▶ _WHAT YOU HAVE TO DO_
According to the passage on the Company's credit facility and long-term debt, on what date will the senior credit facility led by Comerica Bank mature?

====== SELECTED PASSAGE

On November 10, 2010, the Company secured a senior credit facility of up to $65 million from a banking group led by Comerica Bank that includes Bank of the West and U.S. Bank. The credit facility, which will mature on November 10, 2015, includes a $20 million term loan, a $25 million revolving credit line and a $20 million acquisition line.  Interest rates under the new credit agreement are at either LIBOR plus a range of 175 to 275 basis points, or at Comerica Bank's prime rate plus a range of 75 to 175 basis points.  Commitment fees on the revolving credit line and acquisition line are 25 basis points and 35 basis points, respectively.

On June 27, 2011, the Company completed a $14 million private placement of debt and equity with Mill Road Capital L.P. ("Mill Road"). Of the $14 million, $7 million is an interest-bearing, five-year subordinated note. The fair value of the $7 million in debt was estimated to be $5,960,000 as of June 27, 2011.

Long-term debt as of January 31, 2012 and 2011 consisted of the following:

   
January 31, 2012
  
January 31, 2011
 
Revolving credit line (a)
 $5,000,000  $10,023,000 
Term loan (b)

============
====== GIVEN ENTRIES

Formula; Space group; experiment; Method; Result
fluorite-type niobium dihydride; -; -; r2SCAN meta-GGA; "maximum zone-center phonon frequency without the nonanalytic correction 1294 cm^-1; lowest optical phonon frequency 1059 cm^-1; vibrational frequency of H with all other atoms fixed 1177 cm^-1"
orthorhombic SiSe2; Ibam; highest zone-centre phonon = 515 cm⁻¹ (bulk chain structure of edge-sharing tetrahedra, Raman); r²SCAN+rVV10; "maximum zone-center phonon frequency without the nonanalytic correction 505 cm^-1; Raman shift of the most intense peak 244 cm^-1; Raman scattering efficiency of the strongest peak above 50 cm⁻¹ 1784.7 10⁻⁹ per cm and steradian; total Raman dS/dΩ (non-LO modes with ω > 50 cm⁻¹) 3441.1 10⁻⁹ per cm and steradian; integrated intensity of the strongest Raman peak relative to the total above 50 cm⁻¹ (LO modes excluded) 52 %"
L21 Pd2SnY; -; -; r2SCAN meta-GGA; "maximum zone-center phonon frequency without the nonanalytic correction 171 cm^-1; lowest optical phonon frequency 53 cm^-1; Y vibrational wavenumber (in phase with its own images) 151 cm^-1"
LiSr2CuH6; P4/mmm; -; r2SCAN meta-GGA; maximum zone-center phonon frequency without the nonanalytic correction 1167 cm^-1
rubidium germanium chloride; P21/m, no. 11; -; r²SCAN+rVV10; "maximum zone-center phonon frequency without the nonanalytic correction 327 cm^-1; dominant Raman peak position (120–400 cm⁻¹ window) 251 cm^-1; differential Raman cross-section per unit volume of the most intense peak between 120 and 400 cm⁻¹ 399.8 10⁻⁹ per cm and steradian; total Raman scattering efficiency in the 120–400 cm⁻¹ range (excluding LO modes) 814.0 10⁻⁹ per cm and steradian; area of the most intense Raman band in the 120–400 cm⁻¹ range as a percentage of the full-spectrum area 45 %"
lithium aluminum hydride; I-4, no. 82; LiAlH4 (alpha, monoclinic, P21/c): highest zone-centre phonon = 1829 cm⁻¹ (powder, 300 K, Raman spectroscopy); r2SCAN meta-GGA; "maximum zone-center phonon frequency without the nonanalytic correction 1898 cm^-1; dominant Raman peak position (120–400 cm⁻¹ window) 381 cm^-1; differential Raman cross-section per unit volume of the most intense peak between 120 and 400 cm⁻¹ 22.3 10⁻⁹ per cm and steradian; total Raman scattering efficiency in the 120–400 cm⁻¹ range (excluding LO modes) 36.6 10⁻⁹ per cm and steradian; area of the most intense Raman band in the 120–400 cm⁻¹ range as a percentage of the full-spectrum area 4 %"
dysprosium dihydride; Fm-3m, no. 225; -; r2SCAN meta-GGA; "maximum zone-center phonon frequency without the nonanalytic correction 1150 cm^-1; lowest optical phonon frequency 923 cm^-1; H vibrational wavenumber (in phase with its own images) 1040 cm^-1"
CuLu2NaO4; P-3m1, no. 164; -; r2SCAN meta-GGA; "maximum zone-center phonon frequency without the nonanalytic correction 706 cm^-1; Raman shift of the most intense peak 396 cm^-1; Raman scattering efficiency of the strongest peak above 50 cm⁻¹ 54.1 10⁻⁹ per cm and steradian; total Raman dS/dΩ (non-LO modes with ω > 50 cm⁻¹) 103.2 10⁻⁹ per cm and steradian; integrated intensity of the strongest Raman peak relative to the total above 50 cm⁻¹ (LO modes excluded) 52 %"
PbCl2-type stannous chloride; -; -; r²SCAN+rVV10; "maximum zone-center phonon frequency without the nonanalytic correction 254 cm^-1; dominant Raman peak position (120–400 cm⁻¹ window) 202 cm^-1; differential Raman cross-section per unit volume of the most intense peak between 120 and 400 cm⁻¹ 634.5 10⁻⁹ per cm and steradian; total Raman scattering efficiency in the 120–400 cm⁻¹ range (excluding LO modes) 1590.2 10⁻⁹ per cm and steradian; area of the most intense Raman band in the 120–400 cm⁻¹ range as a percentage of the full-spectrum area 27 %"
F6Pb2Sr; P-3m1, no. 164; -; r2SCAN meta-GGA; "maximum zone-center phonon frequency without the nonanalytic correction 323 cm^-1; dominant Raman peak position (120–400 cm⁻¹ window) 267 cm^-1; differential Raman cross-section per unit volume of the most intense peak between 120 and 400 cm⁻¹ 19.8 10⁻⁹ per cm and steradian; total Raman scattering efficiency in the 120–400 cm⁻¹ range (excluding LO modes) 52.4 10⁻⁹ per cm and steradian; area of the most intense Raman band in the 120–400 cm⁻¹ range as a percentage of the full-spectrum area 36 %"
La2Lu3Pd2Ag2; I4/mmm; -; r2SCAN meta-GGA; "maximum zone-center phonon frequency without the nonanalytic correction 134 cm^-1; lowest optical phonon frequency 29 cm^-1; La vibrational wavenumber (in phase with its own images) 64 cm^-1"
ScRh4Ge2; P42/mnm; -; r2SCAN meta-GGA; "maximum zone-center phonon frequency without the nonanalytic correction 298 cm^-1; lowest optical phonon frequency 62 cm^-1; Sc vibrational wavenumber (in phase with its own images) 124 cm^-1"
RbHgCl2; Cmmm; -; r²SCAN+rVV10; "maximum zone-center phonon frequency without the nonanalytic correction 303 cm^-1; dominant Raman peak position (120–400 cm⁻¹ window) 174 cm^-1; differential Raman cross-section per unit volume of the most intense peak between 120 and 400 cm⁻¹ 281.6 10⁻⁹ per cm and steradian; total Raman scattering efficiency in the 120–400 cm⁻¹ range (excluding LO modes) 428.6 10⁻⁹ per cm and steradian; area of the most intense Raman band in the 120–400 cm⁻¹ range as a percentage of the full-spectrum area 43 %"
Li2Ge2Br3Cl3; R3; -; r2SCAN meta-GGA; "maximum zone-center phonon frequency without the nonanalytic correction 308 cm^-1; dominant Raman peak position (120–400 cm⁻¹ window) 139 cm^-1; differential Raman cross-section per unit volume of the most intense peak between 120 and 400 cm⁻¹ 316.6 10⁻⁹ per cm and steradian; total Raman scattering efficiency in the 120–400 cm⁻¹ range (excluding LO modes) 1521.8 10⁻⁹ per cm and steradian; area of the most intense Raman band in the 120–400 cm⁻¹ range as a percentage of the full-spectrum area 13 %"
CaFe2P2; I4/mmm; -; r2SCAN meta-GGA; "maximum zone-center phonon frequency without the nonanalytic correction 367 cm^-1; lowest optical phonon frequency 144 cm^-1; RMS phonon frequency 245 cm^-1"
zinc perrhenate; P-3m1, no. 164; -; r2SCAN meta-GGA; "maximum zone-center phonon frequency without the nonanalytic correction 1047 cm^-1; dominant Raman peak position (700–1400 cm⁻¹ window) 1047 cm^-1; differential Raman cross-section per unit volume of the most intense peak between 700 and 1400 cm⁻¹ 304.9 10⁻⁹ per cm and steradian; total Raman scattering efficiency in the 700–1400 cm⁻¹ range (excluding LO modes) 440.9 10⁻⁹ per cm and steradian; area of the most intense Raman band in the 700–1400 cm⁻¹ range as a percentage of the full-spectrum area 46 %"
Al2K2O7Sb2; R-3m, no. 166; -; DFT (PBEsol); maximum zone-center phonon frequency without the nonanalytic correction 1009 cm^-1
H2Li2Pt; I4/mmm, no. 139; -; r2SCAN meta-GGA; "maximum zone-center phonon frequency without the nonanalytic correction 2070 cm^-1; lowest optical phonon frequency 297 cm^-1; H vibrational wavenumber (in phase with its own images) 1188 cm^-1"
sodium hexachlorohafnate; P-31m, no. 162; -; r²SCAN+rVV10; "maximum zone-center phonon frequency without the nonanalytic correction 335 cm^-1; dominant Raman peak position (120–400 cm⁻¹ window) 157 cm^-1; differential Raman cross-section per unit volume of the most intense peak between 120 and 400 cm⁻¹ 103.5 10⁻⁹ per cm and steradian; total Raman scattering efficiency in the 120–400 cm⁻¹ range (excluding LO modes) 253.8 10⁻⁹ per cm and steradian; integrated intensity of the strongest Raman peak between 120 and 400 cm⁻¹ relative to the total above 50 cm⁻¹ (LO modes excluded) 36 %"
CsO2PSe; P-1, no. 2; -; r²SCAN+rVV10; "maximum zone-center phonon frequency without the nonanalytic correction 1217 cm^-1; differential Raman cross-section per unit volume of the most intense peak between 120 and 400 cm⁻¹ 60.8 10⁻⁹ per cm and steradian; total Raman scattering efficiency in the 120–400 cm⁻¹ range (excluding LO modes) 314.8 10⁻⁹ per cm and steradian; area of the most intense Raman band in the 120–400 cm⁻¹ range as a percentage of the full-spectrum area 10 %"
RbSbClF5; Cmcm; -; r2SCAN meta-GGA; "maximum zone-center phonon frequency without the nonanalytic correction 654 cm^-1; dominant Raman peak position (120–400 cm⁻¹ window) 366 cm^-1; differential Raman cross-section per unit volume of the most intense peak between 120 and 400 cm⁻¹ 39.8 10⁻⁹ per cm and steradian; total Raman scattering efficiency in the 120–400 cm⁻¹ range (excluding LO modes) 81.8 10⁻⁹ per cm and steradian; area of the most intense Raman band in the 120–400 cm⁻¹ range as a percentage of the full-spectrum area 26 %"
AlCa2NbO6; R-3, no. 148; -; r2SCAN meta-GGA; "maximum zone-center phonon frequency without the nonanalytic correction 850 cm^-1; dominant Raman peak position (700–1400 cm⁻¹ window) 850 cm^-1; differential Raman cross-section per unit volume of the most intense peak between 700 and 1400 cm⁻¹ 263.6 10⁻⁹ per cm and steradian; total Raman scattering efficiency in the 700–1400 cm⁻¹ range (excluding LO modes) 263.6 10⁻⁹ per cm and steradian; area of the most intense Raman band in the 700–1400 cm⁻¹ range as a percentage of the full-spectrum area 42 %"
ZnAl2S4; I-4; -; r2SCAN meta-GGA; "maximum zone-center phonon frequency without the nonanalytic correction 449 cm^-1; dominant Raman peak position (120–400 cm⁻¹ window) 229 cm^-1; differential Raman cross-section per unit volume of the most intense peak between 120 and 400 cm⁻¹ 550.2 10⁻⁹ per cm and steradian; total Raman scattering efficiency in the 120–400 cm⁻¹ range (excluding LO modes) 733.6 10⁻⁹ per cm and steradian; area of the most intense Raman band in the 120–400 cm⁻¹ range as a percentage of the full-spectrum area 74 %"
Cr2O8Rb2Sr; R-3m, no. 166; -; r2SCAN meta-GGA; "maximum zone-center phonon frequency without the nonanalytic correction 976 cm^-1; frequency ω of the phonon with the highest infrared intensity 902 cm^-1; strength of the most intense infrared absorption line normalised to the summed strength of all lines 62 %; integrated molar absorption coefficient of the strongest IR line 3332 km/mol per formula unit; summed intensity of all IR-active modes per unit volume 25.84 km/mol per Å³"
Li9Y; P4/mmm; -; r2SCAN meta-GGA; "maximum zone-center phonon frequency without the nonanalytic correction 346 cm^-1; lowest optical phonon frequency 60 cm^-1; Y vibrational wavenumber (in phase with its own images) 80 cm^-1"
mercuric iodate; P-3, no. 147; -; r²SCAN+rVV10; "maximum zone-center phonon frequency without the nonanalytic correction 739 cm^-1; dominant Raman peak position (700–1400 cm⁻¹ window) 718 cm^-1; differential Raman cross-section per unit volume of the most intense peak between 700 and 1400 cm⁻¹ 2607.8 10⁻⁹ per cm and steradian; total Raman scattering efficiency in the 700–1400 cm⁻¹ range (excluding LO modes) 2607.8 10⁻⁹ per cm and steradian; area of the most intense Raman band in the 700–1400 cm⁻¹ range as a percentage of the full-spectrum area 36 %"
CsHO4W; P21, no. 4; -; r2SCAN meta-GGA; "maximum zone-center phonon frequency without the nonanalytic correction 3125 cm^-1; differential Raman cross-section per unit volume of the most intense peak between 700 and 1400 cm⁻¹ 297.7 10⁻⁹ per cm and steradian; total Raman scattering efficiency in the 700–1400 cm⁻¹ range (excluding LO modes) 856.4 10⁻⁹ per cm and steradian; area of the most intense Raman band in the 700–1400 cm⁻¹ range as a percentage of the full-spectrum area 20 %"
CuTi2N3; R-3m; -; r2SCAN meta-GGA; "maximum zone-center phonon frequency without the nonanalytic correction 754 cm^-1; lowest optical phonon frequency 96 cm^-1; RMS phonon frequency 393 cm^-1"
Ru2ScSi2; P4/nmm, no. 129; -; r2SCAN meta-GGA; "maximum zone-center phonon frequency without the nonanalytic correction 457 cm^-1; lowest optical phonon frequency -133 cm^-1"
alpha-lead fluoride; -; PbF2 (Fm-3m): highest zone-centre phonon = 257 cm⁻¹ (300 K, Raman scattering); r2SCAN meta-GGA; "maximum zone-center phonon frequency without the nonanalytic correction 357 cm^-1; dominant Raman peak position (120–400 cm⁻¹ window) 177 cm^-1; differential Raman cross-section per unit volume of the most intense peak between 120 and 400 cm⁻¹ 92.6 10⁻⁹ per cm and steradian; total Raman scattering efficiency in the 120–400 cm⁻¹ range (excluding LO modes) 226.5 10⁻⁹ per cm and steradian; area of the most intense Raman band in the 120–400 cm⁻¹ range as a percentage of the full-spectrum area 31 %"
sodium orthoniobate; C2, no. 5; -; r²SCAN+rVV10; "maximum zone-center phonon frequency without the nonanalytic correction 764 cm^-1; dominant Raman peak position (120–400 cm⁻¹ window) 369 cm^-1; differential Raman cross-section per unit volume of the most intense peak between 120 and 400 cm⁻¹ 15.9 10⁻⁹ per cm and steradian; total Raman scattering efficiency in the 120–400 cm⁻¹ range (excluding LO modes) 156.0 10⁻⁹ per cm and steradian; area of the most intense Raman band in the 120–400 cm⁻¹ range as a percentage of the full-spectrum area 4 %"
H6IrLiMg; F-43m, no. 216; -; r2SCAN meta-GGA; "maximum zone-center phonon frequency without the nonanalytic correction 2206 cm^-1; lowest optical phonon frequency -82 cm^-1"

============

▶ _SOLUTION TO THE PROBLEM_
November 10, 2015